With Urban Utilities’ Innovate RAP likely to formally launch in September 2021, Lewandowski said the utility is now focusing on ways to expand on embedding reconciliation more comprehensively within itss operations and procedures.
“We will be building on initiatives that we already have in place and looking at how we can further engage with and foster constructive relationships with Aboriginal and Torres Strait Islander communities,” Lewandowski said.
“We have a RAP committee, which is cross-business and cross-functional. We are reaching into all parts of our business to understand how we can embed reconciliation.”
Lewandowski said the Innovate RAP will also focus on building cultural awareness and working towards taking a more proactive approach to procurement and community consultation.

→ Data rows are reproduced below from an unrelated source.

ML-r²SCAN on a learned potential's paths gives Co migration by the vacancy mechanism in Co5Cu2 [Ibam] (path: the easiest) a migration barrier of 0.9 eV.
ML-HSE06 on a learned potential's paths predicts that O migration by the vacancy mechanism in RhOCl [P63mc] (charge: -2, path: the easiest) has a migration barrier of 1.8 eV.
ML-r²SCAN on a learned potential's paths gives migration of the O vacancy in rhombohedral Ba4IrO6 [#167] (path: the easiest) a migration barrier of 1.3 eV.
ML-HSE06 on a learned potential's paths gives migration of the Se vacancy in monoclinic Hg4Ge2Sb4Se9S3 [#4] (ion charge: -2, path: the easiest) a migration barrier of 0.8 eV.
Estimates, from a fitted model

Columns: ML-estimated shear modulus [gigapascals]; ML-estimated Young's modulus [gigapascals]; ML-estimated ΔH_f [eV per atom]; ML-estimated melting point [K]
HoZn2PN4 83 210 -0.96 1811
Nb4MgB3 [P63/mmc] 140 342 -0.62 2514
Fe₀.₉₅Ni₀.₀₅ 73 191 0.02 1619
VNbW 67 182 -0.04 2472
NaBaF₃ 30.8 74 -3.71 1278
CuMgGe 41.7 106 -0.20 1063
Fe₂YC₂ [P4/mbm, #127] 77 197 -0.31 1839
In₂Ho₂SrO₇ 69 176 -2.97 2170
VNbY 25.4 67 0.02 1573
Learned estimates of DFT results for materials that may not exist (not calculations):

Calculations on orthorhombic MgCr6Ge6 (space group Amm2) with ML-r²SCAN yield a mean interband ε2 from 800 to 2500 nm of 29.

With ML-r²SCAN, we obtain for monoclinic Y12Mg12Al4Zn3Fe (space group P2) a mean interband ε2 from 800 to 2500 nm of 44.

Calculations on orthorhombic Sr5Th4InGa4Ge6 (space group Cmcm) with ML-r²SCAN yield a mean interband ε2 from 800 to 2500 nm of 21.

Calculations on orthorhombic La6Sb6As3Pd10Au4 (space group Immm) with ML-r²SCAN yield a mean interband ε2 from 800 to 2500 nm of 27.

With ML-r²SCAN, we obtain for Zn3Ga3Co6Mo3Pt (space group R3m) a mean interband ε2 from 800 to 2500 nm of 33.

With ML-r²SCAN, we obtain for orthorhombic Pu4TeSe7 (space group Pmma) a mean interband ε2 from 800 to 2500 nm of 16.

Calculations on hexagonal Co3Pd (space group P63/mmc) with ML-r²SCAN yield a mean interband ε2 from 800 to 2500 nm of 38.

With ML-r²SCAN, we obtain for orthorhombic Er3InN (space group Cmc21) a mean interband ε2 from 800 to 2500 nm of 16.

With ML-r²SCAN, we obtain for Y2Sc2GeTeSeS (space group P3m1) a mean interband ε2 from 800 to 2500 nm of 13.

With ML-r²SCAN, we obtain for W12In2AlCr (space group Pmmm) a mean interband ε2 from 800 to 2500 nm of 47.

With ML-r²SCAN, we obtain for tetragonal Sr2LuAg2Al7 (space group P4mm) a mean interband ε2 from 800 to 2500 nm of 30.

With ML-r²SCAN+rVV10, we obtain for monoclinic Sn2Hg3Bi6Pb (space group Pm) a mean interband ε2 from 800 to 2500 nm of 66.

Calculations on cubic Cu3ZrTe4 (space group P-43m) with ML-r²SCAN+rVV10 yield a mean interband ε2 from 800 to 2500 nm of 4.

Calculations on orthorhombic Sc2PtRh2 (space group Immm) with ML-r²SCAN yield a mean interband ε2 from 800 to 2500 nm of 34.

With ML-r²SCAN, we obtain for orthorhombic La3Ru3Zn (space group Cmcm) a mean interband ε2 from 800 to 2500 nm of 41.

Calculations on Ca8Ti3In5Pd3Rh5 (space group I-4m2) with ML-r²SCAN yield a mean interband ε2 from 800 to 2500 nm of 35.

With ML-r²SCAN, we obtain for CaPd4In2 (space group P42/mnm) a mean interband ε2 from 800 to 2500 nm of 34.

With ML-r²SCAN, we obtain for Pd3Sn2Po2 (space group I213) a mean interband ε2 from 800 to 2500 nm of 51.

With ML-r²SCAN, we obtain for tetragonal Al2Pd3Au (space group P4mm) a mean interband ε2 from 800 to 2500 nm of 26.

With ML-r²SCAN, we obtain for tetragonal Mg2Au9Zn (space group P4/mmm) a mean interband ε2 from 800 to 2500 nm of 20.

With ML-r²SCAN, we obtain for orthorhombic YNiIn4 (space group Cmcm) a mean interband ε2 from 800 to 2500 nm of 44.

Calculations on orthorhombic PdAu5Al6 (space group Immm) with ML-r²SCAN yield a mean interband ε2 from 800 to 2500 nm of 37.

With ML-r²SCAN, we obtain for hexagonal Al4Ir9Rh3 (space group P-6) a mean interband ε2 from 800 to 2500 nm of 61.

Calculations on Zr2BeGeTe (space group P-6m2) with ML-r²SCAN+rVV10 yield a mean interband ε2 from 800 to 2500 nm of 30.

“We are going to continue to build cultural awareness within our organisation by development of further learning modules that include a focus on the culture of Aboriginal and Torres Strait Islander People,” she said.
“This is about achieving a deeper understanding of the journey that the Aboriginal and Torres Strait Islander community has been through so that we can work with them more effectively.”
Lewandowski said organisational culture is also an important focus and Urban Utilities is committed to ensuring a workplace that is inclusive and supportive.
“It’s crucial for us to build reconciliation into our broader diversity and inclusion strategies and our organisational culture,” she said.
“Urban Utilities is committed to ensuring that the people that work with and for us are conscious of what reconciliation means and how it can be achieved.”